Comic books, for this reviewer, have been one of the most enjoyable ways to read from childhood to adulthood. Combining stunning and innovative art with complex and gripping narratives, comics give the reader heroes, villains, universes and adventures. They often present them in shades of gray; questions of morality and “the greater good” permeate the earliest superhero comics, beginning with “The Phantom,” a dark and innovative character, in 1936. Since then, superheroes and action comics have thrived, exploring every crevice of humanity. Sloane Leong’s Prism Stalker, Vol. 1 has undoubtedly tapped into that approach, telling a story both completely surreal and yet full of truths.

Prism Stalker, Vol. 1 is a trade paperback, or a collection of several comics into one publication. This volume includes the first five issues, and tell the story of an interplanetary refugee, Vep. The art alone is enough to make this piece a stand-out: bright and bold colors and fantastical world-creating at its best. She’s created various alien species, and the planet they’re on is full of texture. Every page is breathtaking, and Leong is truly a master of incorporating the physical and the abstract into one fluid scene.

Beyond the art, the narrative of Prism Stalker, Vol. 1 is science fiction to the extreme, while managing to be completely relevant to the reader’s reality. Vep has been displaced from her home planet, which is under “quarantine” after a terrorist attack. She fled at a young age, and grew up with her remaining family without learning their language.

Vep is then recruited to the Academy, a school run by the chorus, a collective that colonizes other planets where they deem life to be “less sentient.” From there, she must study alongside beings from all different corners of the universe, as they train to help fight indigenous uprisings against the chorus’ colony. Vep’s only hope to find a new land for her family and her people is to help colonize this planet, but will she be able to go through with it? This trade paperback ends in a cliffhanger, as most do, and it leaves you needing to know what happens next.

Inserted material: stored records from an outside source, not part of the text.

Formula & System & Method & Remark & Result \\
\hline
amorphous InGaZnO4 of low density (5.53 g/cm³) & O atom (bonded to 4 In; 3.09 Å from the defect) at an O vacancy holding one H (charge -1; as H on metal; the missing O was bonded to 2 In and 1 Ga; nearest metals Ga at 2.0 Å, In at 2.6 Å, In at 2.9 Å, Ga at 2.9 Å and Zn at 3.3 Å) & r²SCAN & such values missed their lab check; a learned potential made the glass; metals trap two of the electrons, and in HSE06 such forms are almost never as stable as charge +1 & NQCC C_Q for ¹⁷O -2.20 MHz; η$_Q$ 0.81 \\
a-In-Ga-O (cation ratio In:Ga = 1:5) & O atom (bonded to 1 In and 2 Ga; 2.48 Å from the defect) at interstitial H (charge -1; as H on metal; nearest metals Ga at 1.7 Å, In at 2.3 Å, Ga at 2.5 Å, In at 2.8 Å and In at 3.1 Å) & r²SCAN & such values missed their lab check; a learned potential made the glass; usually not the lowest form at this charge & NQCC C_Q for ¹⁷O 5.32 MHz; η$_Q$ 0.26 \\
amorphous In-Ga-Zn oxide (In:Ga:Zn = 1:3:2) & O atom (bonded to 2 Ga and 1 Zn; to 2 Ga and 2 Zn without the defect; 3.94 Å from the defect) at an O vacancy (charge +2; the missing O was bonded to 1 In, 1 Ga and 1 Zn; nearest metals In at 2.2 Å, Ga at 2.5 Å, Zn at 2.7 Å, Zn at 3.0 Å and Ga at 3.8 Å) & HSE06 on r2SCAN geometries & such values missed their lab check; a learned potential made the glass; includes a lasting rearrangement of the glass; the sign means little, as η is near 1 & NQCC C_Q for ¹⁷O -4.77 MHz \\
amorphous In-Zn oxide (In:Zn = 1:2) & O atom (bonded to 1 In and 3 Zn; 3.73 Å from the defect) at interstitial H (charge -1; as H on metal; nearest metals Zn at 1.5 Å, In at 2.2 Å, Zn at 2.5 Å, In at 2.6 Å and Zn at 2.8 Å) & r²SCAN & such values missed their lab check; a learned potential made the glass; usually not the lowest form at this charge; includes a lasting rearrangement of the glass & NQCC C_Q for ¹⁷O -2.26 MHz; η$_Q$ 0.40 \\
In$_2$O$_3$ in the amorphous phase & O atom (bonded to 4 In; 3.02 Å from the defect) at an O vacancy holding one H (charge +1; as H on metal; the missing O was bonded to 3 In; nearest metals In at 1.9 Å, In at 2.0 Å, In at 2.9 Å, In at 3.6 Å and In at 3.7 Å) & r²SCAN & such values missed their lab check; a learned potential made the glass & NQCC C_Q for ¹⁷O 2.90 MHz; η$_Q$ 0.32 \\
non-crystalline In–Ga–Zn oxide with [In]:[Ga]:[Zn] = 3:1:2 & O atom (bonded to 3 In and 1 Zn; 2.84 Å from the defect) at an O vacancy (charge +2; the missing O was bonded to 1 In and 2 Zn; nearest metals Zn at 2.2 Å, In at 2.6 Å, Zn at 2.9 Å, Zn at 3.2 Å and In at 3.2 Å) & r²SCAN & such values missed their lab check; a learned potential made the glass & NQCC C_Q for ¹⁷O 3.44 MHz; η$_Q$ 0.60 \\
amorphous In-Zn oxide (In:Zn = 1:1) & O atom (bonded to 2 In and 2 Zn at 1.96 to 2.25 Å), defect-free, quenched sample 3 & HSE06 on r2SCAN geometries & such values missed their lab check; a learned potential made the glass & NQCC C_Q for ¹⁷O 4.00 MHz \\
amorphous In-Ga-Zn oxide (In:Ga:Zn = 5:1:3) & O atom (bonded to 3 In and 1 Zn at 2.12 to 2.23 Å), defect-free, quenched sample 2 & LAK on r2SCAN geometries & such values missed their lab check; a learned potential made the glass & NQCC C_Q for ¹⁷O 2.71 MHz \\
According to DFT-r2SCAN, orthorhombic BaGa<sub>4</sub>O<sub>7</sub> (Pmn2<sub>1</sub>, #31) has a hydrostatic pressure coefficient of the energy gap of 10.6 meV/GPa, a calculated volume deformation potential of the band gap a<sub>V</sub> of -0.44 eV, a calculated derivative of the smallest direct gap with respect to ln V of -0.44 eV and a bulk modulus −V(∂P/∂V) of 41.7 GPa. According to DFT-HSE06, tetragonal LiLaOS (P4/nmm, #129) has a calculated E<sub>gap</sub> of 4.17 eV. According to r2SCAN+rVV10, monoclinic In<sub>3</sub>NpBr<sub>7</sub> (Cm, #8) has a net spin moment of 0.27 μB per atom. At the r2SCAN+U level, triclinic Mn<sub>3</sub>O<sub>4</sub>F<sub>2</sub> (P-1, #2) shows a 24 component of the elastic stiffness tensor in Voigt notation of -31.6 GPa, a 25 component of the elastic stiffness tensor in Voigt notation of -5.1 GPa, a 26 component of the elastic stiffness tensor in Voigt notation of -8.1 GPa, a 34 component of the elastic stiffness tensor in Voigt notation of 13.8 GPa, a 35 component of the elastic stiffness tensor in Voigt notation of 15.2 GPa and a 36 component of the elastic stiffness tensor in Voigt notation of 40.8 GPa. At the r2SCAN+U shifted to the HSE06 gap level, monoclinic Ba<sub>2</sub>CuMn<sub>2</sub>F<sub>14</sub> (C2/c, #15) shows a long-wavelength index of refraction of 1.59, an electronic contribution to the dielectric constant of 2.53, a n(589 nm) of 1.61, a birefringence Δn at long wavelengths of 0.005, a Δn at 589 nm of 0.007 and a ν<sub>d</sub> of 37. According to r2SCAN+U, tetragonal BiMg<sub>30</sub>MnO<sub>32</sub> (P4/mmm, #123) has a n(O 2p) per atom summed over filled states of 5.5 and a VBM-referenced center of mass of the occupied O 2p partial DOS of -6.81 eV. At the DFT-r2SCAN level, the 119Sn Mössbauer spectrum of Ti12SnSb3 (Pmmm) shows a Sn Mössbauer isomer shift with respect to CaSnO<sub>3</sub> or SnO<sub>2</sub> of 1.47 mm/s, a Sn quadrupole splitting of 0.01 mm/s, a V<sub>zz</sub> at the Sn nucleus of -0.131 ×10²¹ V/m² and a Sn quadrupolar asymmetry parameter η<sub>Q</sub> of 0.36. At the r2SCAN+rVV10 level, rhombohedral La<sub>2</sub>GeAt<sub>2</sub> (R-3m, #166) shows an E<sub>f</sub> of -1.34 eV per atom. According to DFT-r2SCAN, hexagonal Zr<sub>3</sub>Ni<sub>2</sub>RhZn<sub>3</sub> (P-62m, #189) has a Drude plasma energy ħΩ_p of 3.40 eV, a v<sub>F</sub>,rms of 3.26 ×10⁵ m/s, a figure of merit ρ<sub>0λ</sub> of 14.6 ×10⁻¹⁶ Ω m², a minimum unscreened plasma frequency of 3.21 eV, a largest principal plasma frequency of 3.76 eV and a resistivity × MFP along the best axis of 12.3 ×10⁻¹⁶ Ω m². According to DFT-r2SCAN, tetragonal Sr<sub>2</sub>Ag<sub>3</sub>In<sub>4</sub>Al (P-4m2, #115) has an E<sub>f</sub> of -0.34 eV per atom. At the DFT-r2SCAN level, orthorhombic La<sub>3</sub>Cu<sub>3</sub>Au (Imm2, #44) shows a calculated E<sub>gap</sub> of 0.00 eV. According to r2SCAN+U+rVV10, rhombohedral KTlV<sub>2</sub>Br<sub>8</sub> (R-3, #148) has an effective mass of conduction electrons within the a–b plane of 10 mₑ. According to DFT-r2SCAN, MoSb2 (Cmc21) has a PDOS(E<sub>F</sub>) of molybdenum 4d orbitals per eV per atom of Mo of 0.28, a PDOS(E<sub>F</sub>) of antimony 5s orbitals per eV per atom of Sb of 0.009 and a PDOS(E<sub>F</sub>) of antimony 5p orbitals per eV per atom of Sb of 0.053. At the DFT-r2SCAN level, tetragonal Sr<sub>2</sub>PdPt (P4/mmm, #123) shows a Drude plasma energy ħΩ_p of 2.90 eV, a v<sub>F</sub>,rms of 5.69 ×10⁵ m/s, a figure of merit ρ<sub>0λ</sub> of 38.0 ×10⁻¹⁶ Ω m², a minimum unscreened plasma frequency of 2.64 eV, a largest principal plasma frequency of 3.36 eV and a resistivity × MFP along the best axis of 34.6 ×10⁻¹⁶ Ω m². At the r2SCAN+rVV10 level, monoclinic BaSr<sub>3</sub>Cu<sub>2</sub> (C2/m, #12) shows a bulk resistivity times mean free path along the axis where the product is largest of 49.0 ×10⁻¹⁶ Ω m² and a spin polarization of the current of 7 %. At the r2SCAN+rVV10 level, rhombohedral Tl<sub>2</sub>SrSe<sub>2</sub> (R-3m, #166) shows an average net Bader charge per Tl atom of 0.44 e, an average net Bader charge per Sr atom of 1.49 e and an average net Bader charge per Se atom of -1.18 e.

formula & space group & case & theory & remark & E_f [eV atom⁻¹] \\
\hline
CsRbIn2O2 & Cm & - & optB86b-vdW & doubtful: it includes the strain energy of another functional's geometry & -1.23 \\
ZrCu3 intermetallic & P63/mmc, #194 & - & GAM & doubtful: it includes the strain energy of another functional's geometry & 0.05 \\
Co2PtNiCu4 intermetallic & P3m1, #156 & - & r2SCAN+rVV10 & doubtful: it includes the strain energy of another functional's geometry & 0.09 \\
chalcopyrite silver aluminium selenide & - & - & PET-OMat-S (machine-learned potential) & - & -0.62 \\
LaZrPd2Sb2 (lanthanum zirconium palladium antimonide) & P-3m1, #164 & - & HSE06 & doubtful: it includes the strain energy of another functional's geometry & -1.15 \\
Hf2MoPtSi2 (hafnium molybdenum platinum silicide) & Pmc21, #26 & - & HSE06 & doubtful: it includes the strain energy of another functional's geometry & -0.90 \\
LaPd5Ag2 intermetallic & I4/mmm, #139 & - & AM05 & doubtful: it includes the strain energy of another functional's geometry & -0.37 \\
Hf2TiSe6 (hafnium titanium selenide) & P-31m, #162 & 2D sheet, 1 layer thick & PET-OMat-S (machine-learned potential) & doubtful: it includes the strain energy of another functional's geometry & -1.25 \\
Sc3PdO & Cmcm & - & PBEsol & - & -1.63 \\
BaMgO2 (barium magnesium oxide) & P4/nmm, #129 & - & MACE-MPA-0 (machine-learned potential) & - & -2.69 \\
CsH2AsO4 & Fdd2 & - & TPSS & doubtful: it includes the strain energy of another functional's geometry & -1.33 \\
Zr5BN4 & I4/m, #87 & - & r2SCAN & doubtful & -1.76 \\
CoH(PF3)3* → CoH(PF3)2* + PF3* on Si-terminated CoSi2(111) by harmonic transition-state theory on r²SCAN+rVV10//rev-vdW-DF2 (remark: the same calculation in rev-vdW-DF2 missed its lab check on barriers) => log₁₀ of the forward rate constant kf (s⁻¹) at 200 °C 3.1, log₁₀ of the forward rate constant kf (s⁻¹) at 300 °C 5.0, log₁₀ of the forward rate constant kf (s⁻¹) at 400 °C 6.4, log10 of the reverse rate constant in s⁻¹ at 300 °C, per site at unit coverages -7.0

When monoclinic Zn2Cu5CdAu8 (Cm) (two widely spaced dopants) is calculated with DFT-HSE06, the density of states within about 0.4 eV of the Fermi energy is 0.229 states/eV per atom. When a (100)-oriented slab of Ir2SrSi2 (roughly 8 angstroms thick, using the ordered phase's crystallographic axes, outermost iridium atoms replaced by ruthenium) is calculated with DFT-r2SCAN, the calculated bandgap is 0.0 eV. We ran optB88-vdW on monoclinic Zn3Cd4SeS6 (C2) (closely spaced impurity pair) (remark: doubtful: it includes the strain energy of another functional's geometry) and found that its binding energy Eb of the defect pair (negative for attraction) is -0.014 eV. When tetragonal AlPd2Zr2Sb(110) surface (I-42d) (11.0 Å thin film) is calculated with DFT-PBEsol, the surface energy γ is 1.9 J/m². When Pd3Au3InSb (Pm) is calculated with MACE-MPA-0 (machine-learned potential), the polycrystalline transverse sound velocity is 1.173 km s⁻¹ and the Debye characteristic temperature from elastic data is 151.4 K. We ran PET-MAD-S 1.6 (machine-learned potential) on tetragonal Ga2AgRh2(100) surface (P4/mbm) (3.5 Å thin film) and found that its surface energy γ is 1.7 J/m². We ran DFT-r2SCAN on a P substitutional on O (site 3 of 5) in orthorhombic TiBaO3 (C2221) (1 of 18 replaced) and found that its a is 5.875 angstrom, its cell length b is 9.959 angstrom, its unit-cell parameter c is 14.41 angstrom, its doped-site bond distance d_avg, averaged over the 2 nearest neighbours is 2.482 angstrom and its relative change in volume per atom is 5.468 %. We ran DFT-PBEsol on orthorhombic In2CuCa(010) surface (Cmcm) (16.0 Å thin film) and found that its E_vac − EF is 3.0 eV.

r2SCANh gives C$_8$H$_6$N$_2$O$_2$S$_4$ (P-1) (6 GPa) a calculated band gap E$_g$ of 1.18 eV.
DFT-r2SCAN predicts that Au4 Ca2 Ga1 Ge3 (P-4m2) (8 GPa) has a calculated band gap E$_g$ of 0.00 eV.
DD-r2SCANH gives Ge1 Li2 Mg1 S4 (I-42m) a calculated band gap E$_g$ of 4.56 eV.
DFT-r2SCAN predicts that SrLaZn2Si2 (P-3m1) (+1.5% biaxial strain in the (0001) plane) has a calculated band gap E$_g$ of 0.00 eV.
DFT-HSE06 gives B1 C1 Ni2 (P2$_1$/m) a calculated band gap E$_g$ of 0.00 eV.
DFT-HSE06 predicts that Fe1 Ir1 N4 (P2$_1$2$_1$2) has a calculated band gap E$_g$ of 0.00 eV.
DSH predicts that Ca2 F2 Se1 (P-3m1) has a calculated band gap E$_g$ of 5.06 eV.
DFT-HSE06 predicts that Ba1 Nb1 O6 Pb1 Ti1 (I4/mmm) (3 GPa) has a calculated band gap E$_g$ of 0.00 eV.
r2SCAN+D3(BJ) gives B3 Ga1 N4 (Imm2) a calculated band gap E$_g$ of 1.93 eV.
evGW0@PBEsol gives B4 C1 Cl6 O1 (R3m) a calculated band gap E$_g$ of 7.32 eV.
HSE12s+SOC predicts that Nb5 W2 (R-3m) has a calculated band gap E$_g$ of 0.00 eV.
HISS+SOC gives ordered SnS$_{0.2}$Se$_{1.8}$ (P3m1) a calculated band gap E$_g$ of 1.41 eV.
| monoclinic Cd2 Hg1 Sb4 Zn1 | Pc | temperature: 300 | Boltzmann equation in r2SCAN | - | average lattice thermal conductivity at 300 K from the Boltzmann transport equation with r2SCAN 0.67 W m⁻¹ K⁻¹; lattice thermal conductivity along the least conductive direction at 300 K (BTE, r2SCAN) 0.58 W m⁻¹ K⁻¹; ratio of maximum to minimum directional lattice thermal conductivity at 300 K from the Boltzmann transport equation with the r2SCAN functional 1.30; average relative linewidth ⟨Γ/ω⟩ at 300 K from the r2SCAN phonon Boltzmann equation 4.90 %; wave-like tunneling fraction of the lattice thermal conductivity at 300 K from the Boltzmann transport equation with r2SCAN 18.50 % | - |
| triclinic As1 Cu1 Li1 P3 | P-1 | temperature: 300 | Boltzmann equation in r2SCAN+rVV10 | - | average lattice thermal conductivity at 300 K from the Boltzmann transport equation with r2SCAN 6.69 W m⁻¹ K⁻¹; lattice thermal conductivity along the least conductive direction at 300 K (BTE, r2SCAN) 5.24 W m⁻¹ K⁻¹; ratio of maximum to minimum directional lattice thermal conductivity at 300 K from the Boltzmann transport equation with the r2SCAN functional 1.64; average relative linewidth ⟨Γ/ω⟩ at 300 K from the r2SCAN phonon Boltzmann equation 1.45 %; wave-like tunneling fraction of the lattice thermal conductivity at 300 K from the Boltzmann transport equation with r2SCAN 1.93 % | - |
| orthorhombic Mg1 O3 Zn2 | Imm2 | temperature: 300 | Boltzmann equation in r2SCAN | - | average lattice thermal conductivity at 300 K from the Boltzmann transport equation with r2SCAN 34.11 W m⁻¹ K⁻¹; r2SCAN phonon thermal conductivity κph in the direction of poorest heat conduction at 300 K 30.2 W m⁻¹ K⁻¹; ratio of maximum to minimum directional lattice thermal conductivity at 300 K from the Boltzmann transport equation with the r2SCAN functional 1.29; average relative linewidth ⟨Γ/ω⟩ at 300 K from the r2SCAN phonon Boltzmann equation 0.96 %; wave-like tunneling fraction of the lattice thermal conductivity at 300 K from the Boltzmann transport equation with r2SCAN 0.85 % | - |
| monoclinic Cs2 Sn1 Te4 Zn1 | C2/c | temperature: 300 | Boltzmann equation in r2SCAN+rVV10 | - | average lattice thermal conductivity at 300 K from the Boltzmann transport equation with r2SCAN 0.27 W m⁻¹ K⁻¹; lattice thermal conductivity along the least conductive direction at 300 K (BTE, r2SCAN) 0.20 W m⁻¹ K⁻¹; ratio of maximum to minimum directional lattice thermal conductivity at 300 K from the Boltzmann transport equation with the r2SCAN functional 1.58; mean phonon Γ/ω (r2SCAN+vdW, 300 K) 7.1 %; coherence fraction κC/(κP + κC) at 300 K in vdW-corrected r2SCAN 48 % | - |
| tetragonal Cs2 Ni1 Se16 | P-4b2 | temperature: 300 | Boltzmann equation in r2SCAN+rVV10 | - | average lattice thermal conductivity at 300 K from the Boltzmann transport equation with r2SCAN 0.29 W m⁻¹ K⁻¹; lattice thermal conductivity along the least conductive direction at 300 K (BTE, r2SCAN) 0.21 W m⁻¹ K⁻¹; ratio of maximum to minimum directional lattice thermal conductivity at 300 K from the Boltzmann transport equation with the r2SCAN functional 1.51; mean phonon Γ/ω (r2SCAN+vdW, 300 K) 5.9 %; coherence fraction κC/(κP + κC) at 300 K in vdW-corrected r2SCAN 55 % | - |
| Ag2MgGeTe4 | I-42m | temperature: 300 | Boltzmann equation in r2SCAN | - | average lattice thermal conductivity at 300 K from the Boltzmann transport equation with r2SCAN 1.13 W m⁻¹ K⁻¹; lattice thermal conductivity along the least conductive direction at 300 K (BTE, r2SCAN) 0.88 W m⁻¹ K⁻¹; ratio of maximum to minimum directional lattice thermal conductivity at 300 K from the Boltzmann transport equation with the r2SCAN functional 1.41; average relative linewidth ⟨Γ/ω⟩ at 300 K from the r2SCAN phonon Boltzmann equation 4.28 %; wave-like tunneling fraction of the lattice thermal conductivity at 300 K from the Boltzmann transport equation with r2SCAN 8.48 % | - |

Simulation summary

Crystal; Symmetry; System; Functional; Remark; Result; observed
In4PAs2Sb; P-42m; -; DFT-LDA; -; "shear modulus (VRH average) 26.72 GPa; Hill-averaged Young's modulus 69.64 GPa; elastic modulus C11 82.91 GPa; elastic modulus C12 46.90 GPa; elastic modulus C13 47.10 GPa; elastic modulus C33 82.19 GPa"; -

Prism Stalker, Vol. 1 encapsulates anxieties around identity, heritage, family and home. Vep is young and questions herself at every turn, and the reader is right there with her. Combining stunning visual representations of the self, memory and language, Leong’s work is unmatched. I would recommend this book for anyone who likes to read or look at beautiful art. There is something for everyone in this work, and personally, I can’t wait for volume two.